**Your instructions**
Check each statement against the description of Mrs. Astor below, answering yes if it agrees and no if it does not, and quote the deciding words exactly for each.
1. Mrs. Astor's eyes were gray.
2. Her black clothing was set off by white at the neck.
3. She carried her head high out of arrogance.

**Provided text**
***
She came back so often to that word “ideal”! Mrs. Astor is a woman of ideals, and when she talks of them her face lights up in a marvelous way. Her face- how shall I describe it? It was youthful with enthusiasm, the gray eyes sparkled with animation, prepared, even eager to meet a young girl on her own ground of vigorous buoyancy and vivacity.

Very vividly do I recall my first sight of her and the picture she made as she came slowly down the broad marble stairs, not with any apparent feebleness, although a jeweled hand grasped firmly the iron balustrade. She was smiling cordially beneath the big black hat and lace veil, dressed entirely in black, unrelieved even by the conventional white at neck and throat. The gown was cut severely plain, and out-lined a youthful, supple figure, not in the least inclined to embonpoint. As she advanced, I saw that she was about medium height, a little less, perhaps, and as straight as an Indian. 

The head, well set on the rather broad shoulders, was carried high, not with arrogance but good breeding. The waves of soft black hair were youthful, too. But youth does not have the deep, sweet lines of resignation that characterize Mrs. Astor's face, nor the gentle light of her eyes, the light that comes to a woman with motherhood, and glorifies her ever afterward if she be true to that motherhood.
***
**Available data**

{"compound": "MgCd2Hg2O5", "space_group": "C2/m", "method": "optPBE-vdW", "density of states within about 0.4 eV of the Fermi energy [states/eV per atom]": 0.126}
{"compound": "B20 NiSi", "space_group": "P213", "system": "Mg substituting for Ni, 1 in 16", "method": "PBEsol", "density of states within about 0.4 eV of the Fermi energy [states/eV per atom]": 0.402}
{"compound": "UPt4B", "space_group": "P6/mmm", "system": "copper-for-platinum substitution (Cu(Pt)) (next to 2 B), dopant: Cu, 12.5%", "method": "MGGAC", "density of states within about 0.4 eV of the Fermi energy [states/eV per atom]": 0.538, "spin polarisation in the vicinity of the Fermi level [%]": 40.18, "net μ_spin per cell [Bohr magnetons]": 5.905, "largest on-site spin moment [Bohr magnetons]": 2.746}
{"compound": "Pd5Zn6", "space_group": "C2/m", "system": "silver-for-palladium substitution (Ag(Pd)) (site 3 of 3), substitution level 1/15", "method": "PBEsol", "density of states within about 0.4 eV of the Fermi energy [states/eV per atom]": 0.318}
{"compound": "MgPd14In", "space_group": "P4/mmm", "system": "neutral In-on-Pd antisite (site 1 of 5), 32-atom cell", "method": "PBEsol", "density of states within about 0.4 eV of the Fermi energy [states/eV per atom]": 1.062}
{"compound": "Mg3Ir2Cu", "space_group": "C2/m", "system": "nickel-for-iridium substitution (Ni(Ir)), substitution level 1/8", "method": "PBEsol", "density of states within about 0.4 eV of the Fermi energy [states/eV per atom]": 0.301}
{"compound": "ScTi2Al4", "space_group": "I4/mmm", "method": "r2SCAN", "density of states within about 0.4 eV of the Fermi energy [states/eV per atom]": 0.823}
{"compound": "MnCo2Sn", "space_group": "P4/mmm", "method": "HSE06", "density of states within about 0.4 eV of the Fermi energy [states/eV per atom]": 0.394, "spin polarisation in the vicinity of the Fermi level [%]": -31.04, "largest on-site spin moment [Bohr magnetons]": 3.861, "experiment": "MnCo2Sn (L2_1, Fm-3m): ordered moment 4 μB (for Mn)"}
{"compound": "Cu3Au-type PdCu3", "system": "bismuth-for-palladium substitution (Bi(Pd)), substitution level 1/8", "method": "SOGGA", "density of states within about 0.4 eV of the Fermi energy [states/eV per atom]": 0.315}
{"compound": "HfPdZn4", "space_group": "P6/mmm", "system": "Li substituting for Zn, 1 in 24", "method": "r2SCAN", "density of states within about 0.4 eV of the Fermi energy [states/eV per atom]": 0.317}
{"compound": "Cu8O7", "space_group": "I-4m2", "system": "neutral oxygen vacancy (V(O)) (site 5 of 5), 30-atom supercell", "method": "PBEsol", "remark": "doubtful: it relaxed to a cell whose proportions differ from the given one's by over 8%", "density of states within about 0.4 eV of the Fermi energy [states/eV per atom]": 0.566, "net μ_spin per cell [Bohr magnetons]": 0.000, "largest on-site spin moment [Bohr magnetons]": 0.000}
{"compound": "Pt3In4", "space_group": "R-3m", "system": "cadmium-for-indium substitution (Cd(In)) (7-fold site), substitution level 1/16", "method": "HSE06", "density of states within about 0.4 eV of the Fermi energy [states/eV per atom]": 0.340}
{"compound": "IrRhGe4", "space_group": "I41/amd", "method": "LDA", "density of states within about 0.4 eV of the Fermi energy [states/eV per atom]": 0.422}
{"compound": "Pt9Pd2Au", "space_group": "P4/mmm", "method": "SCAN+rVV10", "density of states within about 0.4 eV of the Fermi energy [states/eV per atom]": 1.387}
{"compound": "Ti3PtSe6", "space_group": "R-3", "method": "r2SCAN-L", "remark": "doubtful: the average over energy may be far from the value at the Fermi level itself, and can even change the other way", "density of states within about 0.4 eV of the Fermi energy [states/eV per atom]": 0.555}
{"compound": "La3Ga3Al8", "space_group": "Immm", "system": "tin-for-gallium substitution (Sn(Ga)) (10-fold site), substitution level 1/9", "method": "r2SCAN", "density of states within about 0.4 eV of the Fermi energy [states/eV per atom]": 0.342}
{"compound": "Zr5Ge3", "space_group": "P63/mcm", "system": "tin-for-zirconium substitution (Sn(Zr)) (8-fold site), substitution level 1/20", "method": "r2SCAN", "density of states within about 0.4 eV of the Fermi energy [states/eV per atom]": 0.520}
{"compound": "Rh2Co3Ni", "space_group": "C2/m", "method": "LDA", "density of states within about 0.4 eV of the Fermi energy [states/eV per atom]": 1.518, "spin polarisation in the vicinity of the Fermi level [%]": -11.57, "largest on-site spin moment [Bohr magnetons]": 1.618}
{"compound": "HfIn15Bi16", "space_group": "I-4m2", "method": "PBEsol", "density of states within about 0.4 eV of the Fermi energy [states/eV per atom]": 0.396}
{"compound": "Nb2PtSi2", "space_group": "P4/mbm", "system": "neutral niobium vacancy (V(Nb)), 30-atom supercell", "method": "optB86b-vdW", "density of states within about 0.4 eV of the Fermi energy [states/eV per atom]": 0.510}
{"compound": "In4NAs2Sb", "space_group": "R3m", "system": "neutral indium vacancy (V(In)) (next to 1 As and 3 Sb), 32-atom supercell", "method": "LDA", "density of states within about 0.4 eV of the Fermi energy [states/eV per atom]": 0.281}
{"compound": "Ni3Cu", "space_group": "Cmmm", "system": "neutral nickel vacancy (V(Ni)) (next to 4 Cu and 8 Ni), 32-atom supercell", "method": "SOGGA", "density of states within about 0.4 eV of the Fermi energy [states/eV per atom]": 1.487, "spin polarisation in the vicinity of the Fermi level [%]": -45.79, "net μ_spin per cell [Bohr magnetons]": 10.88, "largest on-site spin moment [Bohr magnetons]": 0.548}
{"compound": "FePt2Ni", "space_group": "P4mm", "method": "PBEsol", "density of states within about 0.4 eV of the Fermi energy [states/eV per atom]": 1.161, "spin polarisation in the vicinity of the Fermi level [%]": -25.81, "largest on-site spin moment [Bohr magnetons]": 2.853}
{"compound": "VZn7", "space_group": "Fm-3m", "system": "Mo substituting for V, 1 in 4", "method": "r2SCAN+rVV10", "remark": "doubtful", "density of states within about 0.4 eV of the Fermi energy [states/eV per atom]": 0.309}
***
**Solution to the problem**
1. Yes: "the gray eyes sparkled with animation"
2. No: "dressed entirely in black, unrelieved even by the conventional white at neck and throat"
3. No: "was carried high, not with arrogance but good breeding"